The SEZ Law, establishing CEC as a privately owned company in partnership with local government, requires no minimum investment and enables 100% foreign ownership, an exemption from the usual 60% requirement for local partners.
The zone’s 250 companies — from more than 20 countries – already operate in three economic zones, housed in four designated buildings with CEC-sponsored packages tailored to each businesses’ needs.

The service package covers most regulatory costs attached to doing business in and from the Cayman Islands; provides links to legal, accounting, banking, financial, and real estate professionals; helps streamline permits, visas, trade certificates, immigration, and relocation assistance for offshore corporate structuring; and offers turn-key office solutions: appropriate space, reception, furniture, and all work permits – processed in as little as five days, are valid for five years and are renewable.

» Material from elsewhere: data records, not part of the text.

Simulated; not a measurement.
{"formula": "Ca3MgRh", "space_group": "C2/m", "property": "relaxed structure and formation energy", "method": {"name": "r²SCAN", "program": "dft", "known_error": "On alloys and other crystals with few anions or none in our tests, it missed measured formation enthalpies by 0.05 eV per atom and volumes by 1.5% on average. Its competing phases and elements may have used any of our builds. Put on one zero, their energies agreed within 0.13 meV per atom in nine of ten, but about one magnetic run in fifty ended in another state."}, "notes": ["A learned potential took the relaxation's first steps, and DFT finished it. No distortion of lower symmetry was looked for, except any that an order of spins or orbitals brings, so the crystal may be unstable against one.", "The hull is built from a list of measured and predicted phases of these elements, in the same method. Most of those were relaxed by a learned potential and then loosely by DFT, which in a few left the potential's cell as it was.", "In our tests the cohesive energies of 22 transition metals missed by 0.4 eV per atom on average, and a compound carries its elements' errors in proportion.", "The states at the Fermi level are averaged over about 0.1 eV.", "A label such as Ca1 counts that element's sites, in the structure's order.", "The formation energy is relative to fcc Ca, hcp Mg and fcc Rh.", "Our list of phases has no other structure of this formula, so none was compared."], "values": {"formation_energy_eV_per_atom": -0.206, "energy_above_hull_meV_per_atom": 77, "cohesive_energy_eV_per_atom": 2.89, "band_gap_eV": 0.0, "states_at_fermi_level_per_eV_per_atom": 0.56, "unenhanced_sommerfeld_coefficient_mJ_per_K2_per_mol_of_atoms": 1.32, "density_g_per_cm3": 2.85, "volume_Å3_per_atom": 28.88, "magnetic_order": "none", "dimensions_of_bonding": 3, "is_polar": false, "nearest_neighbours_Å": {"Mg–Rh": 2.64, "Ca–Rh": 2.87}, "neighbours": {"Ca1": "3 Rh (1 at 3.01 and 2 at 3.04 Å), 8 Ca at 3.21 to 4.05 Å and 2 Mg at 3.27 Å", "Ca2": "1 Rh at 2.87 Å, 3 Mg (2 at 3.44 and 1 at 3.48 Å) and 2 Ca at 3.58 Å", "Ca3": "3 Rh (1 at 2.89 and 2 at 3.06 Å), 5 Ca (1 at 3.21, 2 at 3.52 and 2 at 3.58 Å) and 1 Mg at 3.51 Å", "Mg": "1 Rh at 2.64 Å, 1 Mg at 3.00 Å and 6 Ca at 3.27 to 3.51 Å", "Rh": "1 Mg at 2.64 Å and 7 Ca at 2.87 to 3.06 Å"}, "shortest_distances_of_other_pairs_Å": {"Rh–Rh": 3.64}, "lowest_mixture_of_other_formulas": [{"formula": "Ca5Rh", "space_group": "Pnma", "share_of_atoms": 0.6, "formation_energy_eV_per_atom": -0.215, "structure_is_from": "the Materials Project"}, {"formula": "CaMg2Rh", "space_group": "Pnma", "share_of_atoms": 0.4, "formation_energy_eV_per_atom": -0.385, "structure_is_by_analogy": true}], "energy_above_that_mixture_meV_per_atom": 77}, "structure": {"cell": {"a": 12.653, "b": 5.188, "c": 8.836, "beta": 95.22}, "sites": [["Ca", "4i", 0.1121, 0, 0.3627], ["Ca", "4i", 0.1517, 0, 0.9132], ["Ca", "4i", 0.366, 0, 0.3664], ["Mg", "4i", 0.4211, 0, 0.8624], ["Rh", "4i", 0.2635, 0, 0.6452]], "relaxed_in": "r²SCAN", "before_relaxation": {"source": "a calculated one from the Alexandria database", "space_group": "C2/m", "cell": {"a": 12.576, "b": 5.206, "c": 8.858, "beta": 95.11}, "sites": [["Ca", "4i", 0.1101, 0, 0.3614], ["Ca", "4i", 0.1505, 0, 0.9163], ["Ca", "4i", 0.3674, 0, 0.3643], ["Mg", "4i", 0.4211, 0, 0.8638], ["Rh", "4i", 0.262, 0, 0.6443]]}}, "notes_on_the_results": {"notes": ["No moments survive from a start with parallel spins."]}, "run_times": {"relaxation_and_ground_state": ["The learned potential PET-MAD, first guess at the structure, which DFT may not use (10 atoms): 14 s on 4 vCPUs (AMD EPYC).", "r²SCAN single point, 2 runs (10 atoms): 12 s (108 k-points, light settings) and 14 s (30 k-points, spin-polarised) on 4 vCPUs (AMD EPYC).", "r²SCAN single point, 2 runs (10 atoms): 10 s (108 k-points, spin-polarised, light settings) and 13 s (300 k-points) on 16 vCPUs (AMD EPYC).", "r²SCAN relaxation (10 atoms, 162 k-points, 5 steps): 18 s on 16 vCPUs (AMD EPYC).", "r²SCAN single point with band energies (10 atoms, 192 k-points, bands at 236 k-points): 17 s on 16 vCPUs (AMD EPYC).", "Together these used 18 vCPU-minutes."]}}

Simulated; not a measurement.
{"formula": "ZrRh4Al3", "space_group": "R-3m", "property": "Bader charges", "method": {"name": "r²SCAN, with Bader's analysis of the density", "program": "our DFT code", "known_error": "In our tests on over 100 crystals, our DFT code's and VASP's mean charges of an element differed by 0.01 e in the median, and by about 0.3 e at most, in perchlorates, where our DFT code's match a calculation with all the electrons."}, "notes": ["Sites are numbered by element in the order of the structure's list, and are given only where an element's atoms differ by 0.05 e or more.", "A Bader charge is not an oxidation state: in a salt it's usually smaller, and in an alloy it also counts how the atoms share the space.", "Our own script averages the atoms' charges, and gives any maximum of the density on a bond between two like atoms of a non-metal or metalloid to those atoms.", "Electrons between the atoms, as in an electride, count as an atom's unless the density has a maximum there."], "structure": {"cell": {"a": 4.323, "c": 21.383}, "sites": [["Zr", "3a", 0, 0, 0], ["Rh", "6c", 0, 0, 0.1274], ["Rh", "6c", 0, 0, 0.381], ["Al", "3b", 0, 0, 0.5], ["Al", "6c", 0, 0, 0.247]], "relaxed_in": "r²SCAN", "starting_structure": "a calculated one from the Alexandria database"}, "values": {"mean_charges_e": {"Zr": 1.7, "Rh": -1.83, "Al": 1.88}, "charges_of_unlike_sites_e": {"Rh1": -1.87, "Rh2": -1.79, "Al1": 2.02, "Al2": 1.81}, "mean_basin_volumes_Å3": {"Zr": 11.8, "Rh": 21.3, "Al": 6.1}}, "ground_state": {"method": "r²SCAN", "program": "our DFT code", "energy_above_hull_meV_per_atom": 38, "magnetic_order": "none"}, "run_times": {"this_property": ["Our DFT code, r²SCAN single point with Bader charges (8 atoms, 864 k-points): 23 s on 4 vCPUs (AMD EPYC)."]}}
against their own gas or crystal, so it can be negative", "every interface is clean and at 0 K; the search lets the outer 3 to 4 Å of each crystal mix, which for a reactive metal can take up most or all of the contact, as that may be only 11 Å thick", "the search is short and can miss the lowest arrangement, and the barriers have no image lowering or band bending", "the k-mesh is shifted to leave out the zone's centre, so states at a band's very edge aren't sampled; a negative barrier means that the Fermi level lies in the band, and its size is rough", "VASP supplied the band edges' small steps from the k-mesh to the true extrema, and the spin–orbit shift", "each face has one terminating atom for each of its outer atoms, and the search favoured arrangements that keep that layer on it under the contact"], "caution": "Some of these results are doubtful; see the notes after them.", "electron_barrier_eV": 2.36, "hole_barrier_eV": 2.94, "hse06_band_gap_eV": 5.3, "interface_energy_J_per_m2": -7.44, "interface_energy_with_no_reservoir_J_per_m2": -6.94, "values_are": "means over the cells", "cells_without_a_result": 0, "barrier_standard_error_eV": 0.23, "barrier_standard_error_is": "from the 0.23 eV by which such a contact's cells usually scatter", "chemical_potentials_against_the_elements_eV": {"C": 0.0, "Ca": -0.83, "Ge": -0.42}, "cells": [{"contact_face": "(0001)", "contact_strains_percent": [2.8, -5.6], "area_angstrom2": 53.8, "formula": "C156Ca16F24Ge24", "electron_barrier_eV": 2.36, "hole_barrier_eV": 2.94, "interface_energy_J_per_m2": -7.44, "k_mesh": [4, 4, 1], "largest_force_eV_per_angstrom": 0.213, "relaxation_settled": true, "thickest_mixed_layer_angstrom": 0.0, "contact_atoms": 40, "contact_atoms_over_3.6_angstrom_from_the_semiconductors": 34, "structure_from_the_learned_potential": {"lattice_angstrom": [[0.0, 7.121, 0.0], [-7.553, 0.0, 0.0], [0.326, 0.95, 36.782]], "species": ["Ge", "Ge", "Ge", "Ge", "Ge", "Ge", "Ge", "Ge", "Ca", "Ca", "Ca", "Ca", "F", "F", "F", "F", "F", "F", "F", "F", "F", "F", "F", "F", "C", "C", "C", "C", "C", "C", "C", "C", "C", "C", "C", "C", "C", "C", "C", "C", "C", "C", "C", "C", "C", "C", "C", "C", "C", "C", "C", "C", "C", "C", "C", "C", "C", "C", "C", "C", "C", "C", "C", "C", "C", "C", "C", "C", "C", "C", "C", "C", "C", "C", "C", "C", "C", "C", "C", "C", "C", "C", "C", "C", "C", "C", "C", "C", "C", "C", "C", "C", "C", "C", "C", "C", "C", "C", "C", "C", "C", "C", "C", "C", "C", "C", "C", "C", "C", "C", "C", "C", "C", "C", "C", "C", "C", "C", "C", "C", "C", "C", "C", "C", "C", "C", "C", "C", "C", "C", "C", "C", "C", "C", "C", "C", "C", "C", "C", "C", "C", "C", "C", "C", "C", "C", "C", "C", "C", "C", "C", "C", "C", "C", "C", "C", "C", "C", "C", "C", "C", "C", "C", "C", "C", "C", "C", "C", "C", "C", "C", "C", "C", "C", "C", "C", "C", "C", "C", "C", "F", "F", "F", "F", "F", "F", "F", "F", "F", "F", "F", "F", "Ca", "Ca", "Ca", "Ca", "Ge", "Ge", "Ge", "Ge", "Ge", "Ge", "Ge", "Ge", "Ca", "Ca", "Ca", "Ca", "Ge", "Ge", "Ge", "Ge", "Ge", "Ge", "Ge", "Ge", "Ca", "Ca", "Ca", "Ca"], "cartesian_positions_angstrom": [[-3.476, 0.476, -14.489], [-1.553, 4.036, -14.49], [-5.352, 4.042, -14.472], [-7.227, 0.48, -14.474], [-3.44, 5.252, -13.349], [-1.589, 1.688, -13.354], [-5.343, 1.719, -13.307], [-7.24, 5.277, -13.307], [-3.474, 0.371, -11.424], [-1.563, 3.922, -11.428], [-5.321, 4.064, -11.406], [-7.266, 0.502, -11.412], [-1.239, 1.312, -9.446], [-3.772, 4.878, -9.448], [-6.31, 1.348, -9.411], [-6.294, 4.9, -9.409], [-3.769, 1.384, -9.383], [-1.251, 4.919, -9.383], [-0.009, 3.065, -9.393], [-5.034, 6.627, -9.39], [-2.554, 6.61, -9.375], [-2.507, 3.058, -9.379], [0.011, 6.599, -9.359], [-5.039, 3.034, -9.355], [-1.26, 0.861, -8.117], [-3.779, 4.416, -8.123], [-6.298, 0.86, -8.106], [0.0, 3.586, -8.108], [-1.257, 4.42, -8.092], [-6.295, 4.415, -8.104], [-5.038, 0.028, -8.106], [-3.778, 0.86, -8.098], [-2.516, 3.59, -8.098], [-2.522, 0.031, -8.099], [0.001, 0.028, -8.094], [-5.038, 3.585, -8.092], [-1.259, 1.801, -6.924], [-6.297, 5.357, -6.92], [-3.774, 5.358, -6.929], [0.001, 2.66, -6.919], [-6.297, 1.798, -6.919], [-1.258, 5.363, -6.909], [-2.518, 6.216, -6.914], [-2.52, 2.656, -6.912], [-3.778, 1.796, -6.914], [-5.036, 6.215, 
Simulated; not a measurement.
{"material": "amorphous SiO₂/largely crystalline HfO₂ with an oxide layer of 75% Lu and 25% Sr", "family": "dipole layers between amorphous silica and largely crystalline hafnia", "design": {"dopant": "Lu", "codopant": "Sr", "share": 25}, "added_cations_1e14_per_cm2": {"Lu": 5.44, "Sr": 1.81}, "method": "Learned potentials made this structure. NEP89 quenched the two films, and PET-MAD relaxed them, and then, with every mass set to 25 u, melted the middle of the stack at 5000 K, held it at 3200 K for 4.5 ps, cooled it to 1400 K in 9 ps and then to 100 K, and relaxed it. r²SCAN at 500 eV (PAW, Γ point, dipole correction) then relaxed it for up to 12 steps, towards 0.12 eV/Å. Atoms tagged 0 stayed where the potentials put them, and those tagged 2 moved as one body. The undoped stacks' and crystalline oxides' values were calculated beforehand in the DFT code, with the same PAW files. A threshold shift is the vacuum step of a blank, which is the same stack with a layer of HfO₂, less this stack's.", "check_against_measurements": "This method missed its check: for six elements, differences between mean shifts were 0.32 V off, where 0.25 was allowed and predicting no change gives 0.44. That supports a large change's direction, and not its size. The other quantities are unchecked. No measured shift was compared for Lu. Measured with Sr alone, in other stacks: the most negative of five caps of unknown dose (Kirsch et al., Applied Physics Letters, 2008), whose shifts were 0.25 to 0.6 V in size (Sivasubramani et al., VLSI Symposium 2007).", "limits": "There is no silicon channel, gate metal or fixed charge, and the layer was put at the interface by hand. The potentials have no explicit long-range electrostatics. PET-MAD's energies favour large dipoles more than r²SCAN's do, so it probably exaggerates differences between layers. The slab's free faces can set its gap. The melt's height is fixed by an assumed volume for each oxide, which the added thickness mostly repeats.", "note": "This is one small glass. Its step scatters from glass to glass by 0.6 to 1.2 V, depending on the layer, so only the mean of many is a prediction. A state's shares are as the DFT code divides it among the atoms, and another division would give other shares.", "zero_of_the_shifts": "The blank only adds HfO₂ to HfO₂, which should shift nothing, yet its vacuum step lies 0.26 ± 0.05 V from that of the stack with no layer, for an unknown cause. So the zero of these shifts is unsure by about that much, and those from the blank were mostly more negative than the measured ones.", "threshold_shift_of_all_cells_V": {"mean": -0.418, "standard_error": 0.079, "cells": 126, "mean_from_the_stack_with_no_layer": -0.154}, "r2SCAN": {"vacuum_step_hafnia_less_silica_eV": 0.875, "slab_gap_eV": 3.039, "highest_filled_state_shares": {"O": 0.82, "Si": 0.0, "Hf": 0.01, "Sr": 0.02, "Lu": 0.15}, "lowest_empty_state_shares": {"O": 0.69, "Si": 0.24, "Hf": 0.0, "Sr": 0.07, "Lu": 0.0}, "threshold_shift_V": -1.609, "largest_force_left_eV_per_angstrom": 0.098, "dopants": {"Lu": {"effective_coordination_number": 5.31, "oxygen_bond_angstrom": 2.209, "share_of_its_oxygens_on_Si": 0.45, "share_of_its_oxygens_on_Hf": 0.45}, "Sr": {"effective_coordination_number": 5.05, "oxygen_bond_angstrom": 2.607, "share_of_its_oxygens_on_Si": 0.73, "share_of_its_oxygens_on_Hf": 0.18}}, "Si_O_Si_bridges": 41, "oxygens_on_one_Si": 14, "O_O_bonds": 0}, "structure_from_the_learned_potentials": {"cell_angstrom": [10.5, 10.5, 29.0], "elements": "O O Si O O O O O O O Si O O O Si Si O O Si Si O O Si Si O O Si O Si Si O Si Si Si Si Si O Si Si O Si O Si O O O O O Si O O O O O O Si O O O O O O O Si O O Si O O O O O O Hf Hf Hf O O O Hf O O O O O Hf O O O Hf Hf Hf O O O Hf O O O O O Hf O O O O O O O Hf O O O O Hf O Hf O O Hf Hf O O O Hf O O O O O Hf O Hf Hf Hf Hf O Hf O O O Hf O Hf O Sr O Lu Lu Lu O O Sr O O O O O O Lu Lu Lu O", "tags": "1010001011010010111101101000001110001111111110101111000010000010000101112211222121112211111212222121121221212212111112122111222222211112111222211111111111111111111", "positions_angstrom": [[8.316, 8.778, 9.994], [10.096, 2.97, 6.066], [1.009, 9.616, 11.1], [10.276, 7.886, 8.189], [8.275, 9.634, 7.546], [0.673, 5.413, 7.308], [5.827, 3.702, 10.729], [6.567, 9.819, 5.401], [1.173, 6.282, 9.729], [3.374, 0.99, 13.534], [7.968, 6.648, 6.415], [4.156, 3.759, 13.084], [10.433, 0.871, 7.611], [6.603, 4.826, 8.407], [5.573, 3.514, 12.412], [10.237, 1.318, 6.056], [9.587, 2.16, 13.041], [7.613, 8.205, 16.453], [9.61, 1.225, 11.782], [1.556, 5.127, 10.839], [8.426, 7.992, 5.559], [3.568, 1.783, 10.975], [9.782, 1.774, 14.635], [3.906, 7.888, 7.965], [4.507, 7.611, 12.115], [9.047, 0.356, 5.432], [1.273, 0.52, 8.442], [5.052, 3.951, 6.586], [8.095, 9.594, 5.933], [8.754, 8.41, 8.498], [9.081, 2.08, 10.474], [3.98, 8.735, 11.125], [3.091, 2.664, 9.736], [2.573, 0.771, 5.902], [4.541, 2.48, 7.036], [5.128, 10.182, 6.066], [2.433, 9.071, 11.547], [5.22, 1.558, 16.513], [8.738, 8.898, 11.567], [8.264, 4.591, 10.419], [6.722, 4.969, 10.085], [4.805, 10.15, 11.449], [4.257, 1.03, 12.251], [2.753, 4.191, 10.114], [5.743, 1.812, 12.394], [2.347, 10.496, 7.337], [8.481, 0.018, 11.832], [4.578, 6.407, 7.816], [9.492, 3.647, 10.069], [1.783, 5.781, 12.252], [6.388, 6.274, 10.921], [0.305, 4.048, 10.866], [7.896, 7.128, 7.984], [5.435, 1.147, 6.748], [3.135, 2.264, 6.24], [9.962, 4.317, 7.028], [7.877, 8.09, 12.635], [4.354, 2.448, 8.643], [2.32, 7.533, 7.726], [6.473, 6.124, 6.058], [8.878, 5.3, 6.305], [1.109, 0.936, 5.221], [4.09, 8.459, 9.505], [0.96, 6.769, 8.202], [9.624, 3.639, 8.475], [4.681, 8.892, 6.952], [5.628, 5.337, 7.209], [1.798, 1.906, 9.098], [3.78, 10.468, 5.142], [10.339, 8.603, 11.609], [8.246, 2.122, 19.203], [1.001, 9.847, 9.496], [5.781, 5.644, 21.847], [7.036, 2.142, 23.428], [1.049, 5.506, 19.756], [6.394, 1.746, 19.762], [8.504, 5.646, 22.034], [5.782, 2.143, 21.846], [5.744, 0.393, 23.803], [0.429, 9.126, 19.657], [5.742, 7.399, 23.803], [1.626, 1.187, 18.732], [4.263, 0.635, 20.141], [10.112, 3.04, 17.857], [0.489, 3.895, 23.795], [9.62, 7.394, 22.321], [5.261, 1.982, 18.123], [4.987, 5.83, 17.49], [10.432, 7.268, 20.159], [4.223, 9.22, 19.378], [0.094, 2.154, 19.573], [7.038, 9.141, 23.428], [6.71, 10.273, 19.434], [3.256, 2.145, 22.043], [5.784, 9.139, 21.845], [9.619, 3.894, 22.32], [0.49, 0.394, 23.796], [8.393, 5.052, 16.901], [8.506, 9.143, 22.035], [3.396, 7.05, 15.746], [4.348, 3.798, 20.197], [4.368, 7.397, 22.333], [9.499, 8.842, 18.238], [8.185, 7.392, 23.851], [2.931, 3.894, 23.855], [4.544, 7.484, 20.251], [5.743, 3.897, 23.804], [1.67, 3.541, 19.841], [8.183, 3.894, 23.847], [1.781, 9.143, 23.428], [9.958, 0.305, 20.235], [0.489, 7.394, 23.796], [3.693, 1.079, 16.266], [6.649, 4.081, 19.413], [8.45, 4.101, 18.648], [9.765, 4.203, 20.172], [3.222, 2.481, 19.044], [0.532, 5.638, 21.839], [5.389, 2.939, 15.621], [1.782, 5.642, 23.427], [7.038, 5.644, 23.428], [0.754, 8.166, 15.547], [2.298, 9.03, 18.894], [5.813, 8.512, 14.35], [9.619, 0.395, 22.322], [3.254, 9.147, 22.042], [2.93, 0.395, 23.858], [3.254, 5.646, 22.041], [0.529, 2.142, 21.841], [8.185, 0.393, 23.85], [4.37, 0.395, 22.334], [3.07, 3.545, 17.379], [6.198, 6.928, 12.919], [5.313, 7.446, 16.047], [7.416, 8.656, 18.472], [4.37, 3.897, 22.331], [5.271, 8.711, 17.745], [2.927, 5.528, 17.132], [7.035, 6.896, 19.201], [0.531, 9.14, 21.84], [8.502, 2.144, 22.034], [1.783, 2.144, 23.427], [2.928, 7.394, 23.856], [5.318, 5.657, 19.522], [6.152, 6.082, 14.798], [6.522, 1.284, 10.122], [0.712, 5.731, 17.687], [0.054, 4.103, 16.081], [7.097, 4.195, 15.236], [7.458, 9.758, 14.997], [9.376, 0.243, 14.889], [6.413, 0.545, 16.156], [1.564, 10.345, 16.272], [10.112, 5.831, 14.895], [0.82, 2.128, 15.122], [2.089, 4.743, 15.34], [8.825, 2.903, 15.291], [6.775, 4.347, 13.076], [0.584, 0.577, 11.664], [9.739, 7.159, 16.527], [1.505, 6.54, 14.261], [3.184, 2.81, 14.834], [2.897, 5.883, 19.134]]}, "structure_after_r2SCAN": {"cell_angstrom": [10.5, 10.5, 29.0], "elements": "O O Si O O O O O O O Si O O O Si Si O O Si Si O O Si Si O O Si O Si Si O Si Si Si Si Si O Si Si O Si O Si O O O O O Si O O O O O O Si O O O O O O O Si O O Si O O O O O O Hf Hf Hf O O O Hf O O O O O Hf O O O Hf Hf Hf O O O Hf O O O O O Hf O O O O O O O Hf O O O O Hf O Hf O O Hf Hf O O O Hf O O O O O Hf O Hf Hf Hf Hf O Hf O O O Hf O Hf O Sr O Lu Lu Lu O O Sr O O O O O O Lu Lu Lu O", "tags": "1010001011010010111101101000001110001111111110101111000010000010000101112211222121112211111212222121121221212212111112122111222222211112111222211111111111111111111", "positions_angstrom": [[8.326, 8.819, 9.981], [10.096, 2.97, 6.066], [1.049, 9.663, 11.073], [10.276, 7.886, 8.189], [8.275, 9.634, 7.546], [0.673, 5.413, 7.308], [6.01, 3.642, 10.689], [6.567, 9.819, 5.401], [1.178, 6.268, 9.707], [3.504, 0.936, 13.51], [7.968, 6.648, 6.415], [4.41, 3.733, 13.01], [10.433, 0.871, 7.611], [6.603, 4.826, 8.407], [5.82, 3.39, 12.379], [10.237, 1.318, 6.056], [9.708, 2.247, 12.988], [7.845, 8.17, 16.195], [9.669, 1.301, 11.749], [1.633, 5.114, 10.779], [8.426, 7.992, 5.559], [3.599, 1.742, 10.962], [9.995, 1.78, 14.554], [3.906, 7.888, 7.965], [4.442, 7.581, 12.082], [9.047, 0.356, 5.432], [1.273, 0.52, 8.442], [5.052, 3.951, 6.586], [8.095, 9.594, 5.933], [8.754, 8.41, 8.498], [9.088, 2.152, 10.463], [3.982, 8.727, 11.098], [3.112, 2.634, 9.742], [2.573, 0.771, 5.902], [4.541, 2.48, 7.036], [5.128, 10.182, 6.066], [2.462, 9.126, 11.533], [5.571, 1.511, 16.32], [8.813, 8.964, 11.533], [8.371, 4.752, 10.363], [6.788, 4.977, 10.074], [4.864, 10.101, 11.374], [4.348, 0.978, 12.203], [2.804, 4.176, 10.046], [5.855, 1.692, 12.278], [2.347, 10.496, 7.337], [8.553, 0.077, 11.798], [4.578, 6.407, 7.816], [9.531, 3.709, 10.076], [1.977, 5.797, 12.135], [6.404, 6.285, 10.883], [0.377, 4.046, 10.846], [7.896, 7.128, 7.984], [5.435, 1.147, 6.748], [3.135, 2.264, 6.24], [9.962, 4.317, 7.028], [7.963, 8.176, 12.607], [4.354, 2.448, 8.643], [2.32, 7.533, 7.726], [6.473, 6.124, 6.058], [8.878, 5.3, 6.305], [1.109, 0.936, 5.221], [4.092, 8.464, 9.481], [0.96, 6.769, 8.202], [9.624, 3.639, 8.475], [4.681, 8.892, 6.952], [5.628, 5.337, 7.209], [1.807, 1.894, 9.099], [3.78, 10.468, 5.142], [10.394, 8.641, 11.57], [8.678, 2.136, 18.888], [1.021, 9.824, 9.463], [6.169, 5.579, 21.561], [7.424, 2.077, 23.143], [1.426, 5.435, 19.506], [6.841, 1.784, 19.513], [8.892, 5.581, 21.748], [6.17, 2.078, 21.561], [6.132, 0.328, 23.518], [0.708, 9.047, 19.384], [6.13, 7.334, 23.517], [1.989, 1.153, 18.407], [4.575, 0.561, 19.835], [10.547, 3.116, 17.615], [0.877, 3.83, 23.509], [10.009, 7.33, 22.036], [5.697, 1.992, 17.889], [5.345, 5.796, 17.225], [10.747, 7.19, 19.891], [4.424, 9.154, 19.168], [0.483, 2.111, 19.285], [7.426, 9.076, 23.143], [7.188, 10.336, 19.217], [3.645, 2.08, 21.757], [6.173, 9.074, 21.559], [10.007, 3.829, 22.035], [0.878, 0.329, 23.51], [8.767, 5.142, 16.677], [8.894, 9.078, 21.749], [3.678, 7.095, 15.603], [4.755, 3.714, 19.899], [4.756, 7.332, 22.047], [9.767, 8.782, 17.979], [8.574, 7.328, 23.566], [3.319, 3.83, 23.569], [4.864, 7.419, 19.979], [6.131, 3.832, 23.518], [2.076, 3.477, 19.562], [8.572, 3.83, 23.561], [2.169, 9.078, 23.143], [10.334, 0.261, 19.949], [0.877, 7.329, 23.51], [4.027, 1.051, 16.2], [7.073, 4.08, 19.159], [8.872, 4.113, 18.396], [10.164, 4.157, 19.923], [3.611, 2.401, 18.733], [0.92, 5.574, 21.553], [5.699, 2.87, 15.401], [2.17, 5.577, 23.141], [7.426, 5.58, 23.142], [1.01, 8.229, 15.321], [2.548, 8.941, 18.602], [5.905, 8.567, 14.205], [10.008, 0.33, 22.037], [3.642, 9.082, 21.757], [3.318, 0.33, 23.572], [3.643, 5.581, 21.755], [0.917, 2.077, 21.555], [8.574, 0.328, 23.564], [4.758, 0.33, 22.048], [3.452, 3.527, 17.074], [6.226, 7.068, 12.83], [5.597, 7.446, 15.934], [7.702, 8.686, 18.244], [4.759, 3.832, 22.046], [5.55, 8.738, 17.566], [3.239, 5.515, 16.91], [7.336, 6.925, 18.966], [0.919, 9.075, 21.555], [8.89, 2.079, 21.749], [2.171, 2.079, 23.141], [3.317, 7.33, 23.57], [5.685, 5.604, 19.283], [6.361, 6.075, 14.538], [6.608, 1.226, 10.037], [1.084, 5.755, 17.436], [0.356, 4.164, 15.818], [7.356, 4.202, 15.107], [7.726, 9.703, 14.726], [9.627, 0.228, 14.704], [6.727, 0.481, 15.92], [1.9, 10.341, 16.005], [10.428, 5.891, 14.642], [1.053, 2.141, 14.943], [2.395, 4.77, 15.111], [9.057, 2.873, 15.285], [7.135, 4.0, 13.011], [0.634, 0.639, 11.583], [10.008, 7.176, 16.313], [1.831, 6.625, 14.108], [3.447, 2.827, 14.782], [3.277, 5.812, 18.9]]}, "run_times": ["melt and quench of 2 cells with the learned potential PET-MAD, 64 runs (163 atoms): 2,035 to 5,457 s each on 4 vCPUs (AMD EPYC, Intel Xeon).", "r²SCAN relaxation, 127 runs (163 atoms): 138 to 1,285 s each on 16 vCPUs (AMD EPYC, Intel Xeon).", "HSE06 single point, 4 runs (163 atoms): 678 to 1,212 s each on 16 vCPUs (Intel Xeon)."]}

The client experience team helps prepare, gather, review and submit applications for a Zone Trade Certificate and Zone Employment Certificates. While the eight-member Special Economic Zone Authority, whose administrative secretariat is part of Cayman’s Department of Commerce and Investment, oversees all licensing, compliance, and enforcement activities and maintains statistical data.

Owners can establish a business in four weeks to six weeks under a stable British legal system, Cayman’s pro-business “light-touch” regulatory environment, and a reliable communications and banking infrastructure. A 75-minute flight from Miami, George Town also has direct links to New York, Toronto, Washington, D.C., Houston, and London.